I don’t aspire to poverty or deprivation or asceticism. But I do think that I am easily fooled into believing that the short term pleasures brought by more-than-enough material things will translate into longer-term happiness. (In fact, I wrote about materialism versus happiness just the other day).
The tragedy of this confusion is that it can lead both to the waste of planetary resources and of a life spent chasing after things I can’t take to the grave. (By the way, I recently came across a blog entitled How Can I Best Spend My Time on This Earth? It’s new, and there isn’t yet much written on it, but lots of points just for the question. To me and my sometimes melancholy constitution, the question is perennial.)

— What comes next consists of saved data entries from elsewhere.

{"compound": "SrAgSn", "space_group": "Imm2", "method": "r2SCAN", "E_form [eV/atom]": -0.58}
{"compound": "cubic Laves phase SmRh₂", "method": "r2SCAN", "Sm 5d projected DOS at the Fermi level (states/eV per Sm atom)": 0.29, "Rh 4d projected DOS at the Fermi level (states/eV per Rh atom)": 0.45}
{"compound": "Ba6Sb2PN", "space_group": "P21/c", "method": "r²SCAN+rVV10 shifted to the HSE06 gap", "computed excess of the optical onset over the energy gap [eV]": 0.44, "lowest photon energy with direct absorption coefficient α_dir ≥ 10 μm⁻¹ [eV]": 2.28, "α at 589 nm (direct transitions only) [per μm]": 5.7, "ideal solar cell efficiency for a 0.5 μm thick absorber with direct absorption only [%]": 21.2}
{"compound": "CaAuGa₄", "space_group": "Cmcm", "method": "r2SCAN", "unscreened plasma energy of the conduction electrons [eV]": 4.89, "lowest of the three principal unscreened plasma energies [eV]": 4.30, "lowest plasmon energy [eV]": 13.10, "−Re(ε)/Im(ε) at a wavelength of 633 nm": 0.46, "percentage of solar radiation absorbed by an opaque slab [%]": 29, "light transmittance τv of a 10 nm layer [%]": 16}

Calculated properties

MACE-MPA-0 (machine-learned potential) predicts that hexagonal zinc telluride [P63mc, no. 186] has a compression modulus of 47 GPa. Experimentally, ZnTe (zincblende, F-43m) has a bulk modulus of 51 GPa.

formula & symmetry & method & result & expt. \\
\hline
CsCoO2 & Pnma & r2SCAN+U & largest atomic moment 2.71 μB; magnetisation 0.00 T; lead of parallel spins over the best other order -356 meV per magnetic atom & CsCoO2 (Cmce): ordered moment = 2.628 μB (for Co, 300 K, neutron powder diffraction) \\
CeB4C2 & I4/mmm & r2SCAN meta-GGA & largest atomic moment 0.45 μB; magnetisation 0.00 T; size of the spin polarisation at Fermi level 0.0 %; lead of parallel spins over the best other order -7 meV per magnetic atom & - \\
ordered MnTe0.5Se0.5 & R3m & r2SCAN meta-GGA & largest atomic moment 4.31 μB; magnetisation 0.00 T; lead of parallel spins over the best other order -120 meV per magnetic atom & - \\
Na2NiAlO4 & P-1 & r2SCAN+U & largest atomic moment 1.01 μB; magnetisation 0.00 T; lead of parallel spins over the best other order -3 meV per magnetic atom & - \\
Heusler Fe2MnGe & - & r2SCAN meta-GGA & largest atomic moment 2.97 μB; magnetisation 0.00 T; size of the spin polarisation at Fermi level 0.0 %; lead of parallel spins over the best other order -109 meV per magnetic atom & Fe2MnGe (alloy, P63/mmc): saturation moment per atom = 1.275 μB (10 K, SQUID magnetometry up to 5 T) \\
NiIr5Si2 & Fmm2 & r2SCAN meta-GGA & largest atomic moment 0.59 μB; magnetisation 0.13 T; size of the spin polarisation at Fermi level 25 %; lead of parallel spins over the best other order 11.6 meV per magnetic atom & - \\
Ba3FeOsO7 & I4mm & r2SCAN+U & largest atomic moment 3.84 μB; magnetisation 0.00 T; lead of parallel spins over the best other order -158.7 meV per magnetic atom & - \\
1T-NbTe2 & P-3m1 & r2SCAN+rVV10 & largest atomic moment 0.27 μB; magnetisation 0.00 T; size of the spin polarisation at Fermi level 0.0 %; lead of parallel spins over the best other order -1 meV per magnetic atom & - \\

chalcopyrite MgSnP$_{2}$ by DFT (r2SCAN) => Sn 5s electron count per atom (filled states) 1.2, normalized first moment of the occupied Sn 5s projected density of states about the VBM -7.95 eV, Sn 5p electron count per atom (filled states) 2.2, P 3p electron count per atom (filled states) 4.2, normalized first moment of the occupied P 3p projected density of states about the VBM -2.01 eV
Na2NpTiS4 (space group P2/m) by DFT (r2SCAN) => Np 6d electron count per atom (filled states) 2.2, Np 5f electron count per atom (filled states) 4.1, normalized first moment of the occupied Np 5f projected density of states about the VBM -1.26 eV, Ti 3d electron count per atom (filled states) 2.6, normalized first moment of the occupied Ti 3d projected density of states about the VBM -2.10 eV, S 3p electron count per atom (filled states) 4.8
EuPdSi$_{3}$ (space group I4mm) by DFT (r2SCAN) => Eu 5d electron count per atom (filled states) 1.9, occupied Eu 5d band centre relative to E$_{F}$ -3.81 eV, Eu 4f electron count per atom (filled states) 6.8, occupied Eu 4f band centre relative to E$_{F}$ -0.44 eV, Pd 4d electron count per atom (filled states) 9.2, occupied Pd 4d band centre relative to E$_{F}$ -4.55 eV
Mo$_{17}$O$_{47}$ (space group P1) by r²SCAN+U => Mo 4d electron count per atom (filled states) 3.4, occupied Mo 4d band centre relative to E$_{F}$ -5.95 eV, O 2p electron count per atom (filled states) 4.7, occupied O 2p band centre relative to E$_{F}$ -4.69 eV
BaPt$_{2}$Sn$_{2}$ (space group P4/nmm) by DFT (r2SCAN) => Sn 5p electron count per atom (filled states) 2.9, occupied Sn 5p band centre relative to E$_{F}$ -3.14 eV
In$_{2}$GaSn (space group Fm$\bar{3}$m) by DFT (r2SCAN) => In 5s electron count per atom (filled states) 1.3, occupied In 5s band centre relative to E$_{F}$ -4.46 eV, In 5p electron count per atom (filled states) 1.6, occupied In 5p band centre relative to E$_{F}$ -4.11 eV, Ga 4s electron count per atom (filled states) 1.5, occupied Ga 4s band centre relative to E$_{F}$ -4.99 eV
β-V$_{3}$S by DFT (r2SCAN) => V 3d electron count per atom (filled states) 4.1, occupied V 3d band centre relative to E$_{F}$ -1.99 eV, S 3p electron count per atom (filled states) 4.4, occupied S 3p band centre relative to E$_{F}$ -7.10 eV
CaSb (space group P$\bar{6}$2m) by r²SCAN+rVV10 => Sb 5s electron count per atom (filled states) 1.8, occupied Sb 5s band centre relative to E$_{F}$ -8.95 eV, Sb 5p electron count per atom (filled states) 4.4, occupied Sb 5p band centre relative to E$_{F}$ -2.04 eV
BaCuAl$_{2}$ (space group R$\bar{3}$m) by DFT (r2SCAN) => Ba 5p electron count per atom (filled states) 6.0, occupied Ba 5p band centre relative to E$_{F}$ -13.96 eV, Cu 3d electron count per atom (filled states) 9.7, occupied Cu 3d band centre relative to E$_{F}$ -3.58 eV, Al 3p electron count per atom (filled states) 2.7, occupied Al 3p band centre relative to E$_{F}$ -2.66 eV
Li$_{6}$CdIn (space group Amm2) by DFT (r2SCAN) => Cd 4d electron count per atom (filled states) 10, occupied Cd 4d band centre relative to E$_{F}$ -8.85 eV, In 5s electron count per atom (filled states) 1.5, occupied In 5s band centre relative to E$_{F}$ -5.24 eV, In 5p electron count per atom (filled states) 3.4, occupied In 5p band centre relative to E$_{F}$ -1.38 eV
Ba4OF6 (space group P63mc) by DFT (r2SCAN) => Ba 5p electron count per atom (filled states) 5.9, normalized first moment of the occupied Ba 5p projected density of states about the VBM -10.53 eV, O 2p electron count per atom (filled states) 5.5, normalized first moment of the occupied O 2p projected density of states about the VBM -0.10 eV, F 2p electron count per atom (filled states) 5.8, normalized first moment of the occupied F 2p projected density of states about the VBM -3.08 eV
ScNb3Se6 (space group P63/mcm) by DFT (r2SCAN) => Sc 3d electron count per atom (filled states) 1.7, Nb 4d electron count per atom (filled states) 4.2, normalized first moment of the occupied Nb 4d projected density of states about the VBM -3.13 eV, Se 4p electron count per atom (filled states) 4.4, normalized first moment of the occupied Se 4p projected density of states about the VBM -4.18 eV
In$_{3}$SbTe$_{2}$ (IST) (space group I4/mmm) by r²SCAN+rVV10 => In 5s electron count per atom (filled states) 1.4, occupied In 5s band centre relative to E$_{F}$ -5.02 eV, In 5p electron count per atom (filled states) 1.6, Sb 5s electron count per atom (filled states) 1.6, occupied Sb 5s band centre relative to E$_{F}$ -9.16 eV, Sb 5p electron count per atom (filled states) 3.4
Ni$_{3}$Pt$_{3}$Al$_{2}$ (space group Pmmm) by DFT (r2SCAN) => Ni 3d electron count per atom (filled states) 8.8, occupied Ni 3d band centre relative to E$_{F}$ -1.80 eV, Pt 5d electron count per atom (filled states) 9.0, occupied Pt 5d band centre relative to E$_{F}$ -3.97 eV, Al 3p electron count per atom (filled states) 2.2, occupied Al 3p band centre relative to E$_{F}$ -4.75 eV
C$_{26}$H$_{20}$B$_{2}$Br$_{2}$N$_{4}$O$_{4}$ (space group P$\bar{1}$) by r²SCAN+rVV10 => C 2p electron count per atom (filled states) 2.8, normalized first moment of the occupied C 2p projected density of states about the VBM -4.70 eV, H 1s electron count per atom (filled states) 0.6, normalized first moment of the occupied H 1s projected density of states about the VBM -5.73 eV, B 2p electron count per atom (filled states) 1.3, normalized first moment of the occupied B 2p projected density of states about the VBM -4.37 eV
RbBa$_{3}$TaO$_{6}$ (space group R$\bar{3}$c) by DFT (r2SCAN) => Rb 4p electron count per atom (filled states) 5.9, normalized first moment of the occupied Rb 4p projected density of states about the VBM -9.49 eV, Ba 5p electron count per atom (filled states) 5.9, normalized first moment of the occupied Ba 5p projected density of states about the VBM -10.80 eV, Ta 5d electron count per atom (filled states) 2.4, normalized first moment of the occupied Ta 5d projected density of states about the VBM -2.67 eV
Ti$_{4}$Ta$_{2}$C$_{3}$S$_{3}$ (space group C2/c) by DFT (r2SCAN) => Ti 3d electron count per atom (filled states) 2.9, occupied Ti 3d band centre relative to E$_{F}$ -3.33 eV, Ta 5d electron count per atom (filled states) 3.9, occupied Ta 5d band centre relative to E$_{F}$ -4.40 eV, C 2p electron count per atom (filled states) 3.4, occupied C 2p band centre relative to E$_{F}$ -4.38 eV
Y6Pd5Pt (space group Cmmm) by DFT (r2SCAN) => Y 4d electron count per atom (filled states) 2.0, occupied Y 4d band centre relative to E$_{F}$ -2.57 eV, Pd 4d electron count per atom (filled states) 9.3, occupied Pd 4d band centre relative to E$_{F}$ -3.41 eV, Pt 5d electron count per atom (filled states) 9.0, occupied Pt 5d band centre relative to E$_{F}$ -3.64 eV
Nb$_{4}$VB$_{6}$ (space group Cmmm) by DFT (r2SCAN) => Nb 4d electron count per atom (filled states) 4.1, occupied Nb 4d band centre relative to E$_{F}$ -3.25 eV, V 3d electron count per atom (filled states) 3.8, occupied V 3d band centre relative to E$_{F}$ -2.83 eV, B 2p electron count per atom (filled states) 2.5, occupied B 2p band centre relative to E$_{F}$ -4.92 eV
MoMn$_{3}$Ga$_{2}$C$_{2}$ (space group P3m1) by DFT (r2SCAN) => Ga 4p electron count per atom (filled states) 2.3, occupied Ga 4p band centre relative to E$_{F}$ -3.96 eV, C 2p electron count per atom (filled states) 3.3, occupied C 2p band centre relative to E$_{F}$ -5.54 eV
Ba$_{2}$Ni$_{5}$Sn$_{4}$ (space group C2/m) by DFT (r2SCAN) => Ba 5p electron count per atom (filled states) 6.0, occupied Ba 5p band centre relative to E$_{F}$ -13.79 eV, Ni 3d electron count per atom (filled states) 8.9, occupied Ni 3d band centre relative to E$_{F}$ -1.70 eV, Sn 5s electron count per atom (filled states) 1.6, occupied Sn 5s band centre relative to E$_{F}$ -7.52 eV
Ag2Zn(CO3)2 (space group R-3) by DFT (r2SCAN) => Ag 4d electron count per atom (filled states) 9.9, normalized first moment of the occupied Ag 4d projected density of states about the VBM -1.65 eV, Zn 3d electron count per atom (filled states) 10, normalized first moment of the occupied Zn 3d projected density of states about the VBM -4.73 eV, C 2p electron count per atom (filled states) 1.4, normalized first moment of the occupied C 2p projected density of states about the VBM -6.89 eV
MnScIrO$_{6}$ (space group P$\bar{3}$1c) by r²SCAN+U => Mn 3d electron count per atom (filled states) 4.8, occupied Mn 3d band centre relative to E$_{F}$ -4.50 eV, Sc 3d electron count per atom (filled states) 1.2, occupied Sc 3d band centre relative to E$_{F}$ -3.88 eV, Ir 5d electron count per atom (filled states) 6.3, occupied Ir 5d band centre relative to E$_{F}$ -4.67 eV
FeGeAsO (space group Pmc2$_{1}$) by DFT (r2SCAN) => Fe 3d electron count per atom (filled states) 6.4, occupied Fe 3d band centre relative to E$_{F}$ -3.41 eV, Ge 4s electron count per atom (filled states) 1.5, occupied Ge 4s band centre relative to E$_{F}$ -7.73 eV, Ge 4p electron count per atom (filled states) 1.7, occupied Ge 4p band centre relative to E$_{F}$ -4.37 eV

What I wanted to send out into the blogosphere today was a quote–and I don’t mean to sound pious–from Mother Theresa, left behind in the comments section of this blog by a regular reader from India named Uma. The quote comes from an interview in Time. With the repeated caveat that I am, for myself, an advocate of neither asceticism nor rampant materialism, here it is:
Q: Is materialism in the West an equally serious problem?
A: I don’t know. I have so many things to think about. Take our congregation: we have very little, so we have nothing to be preoccupied with. The more you have, the more you are occupied, the less you give. But the less you have, the more free you are. Poverty for us is a freedom. It is not a mortification, a penance. It is joyful freedom. There is no television here, no this, no that. This is the only fan in the whole house. It doesn’t matter how hot it is, and it is for the guests. But we are perfectly happy.
Q: How do you find rich people then?
A: I find the rich much poorer. Sometimes they are more lonely inside. They are never satisfied. They always need something more. I don’t say all of them are like that. Everybody is not the same. I find that poverty hard to remove. The hunger for love is much more difficult to remove than the hunger for bread.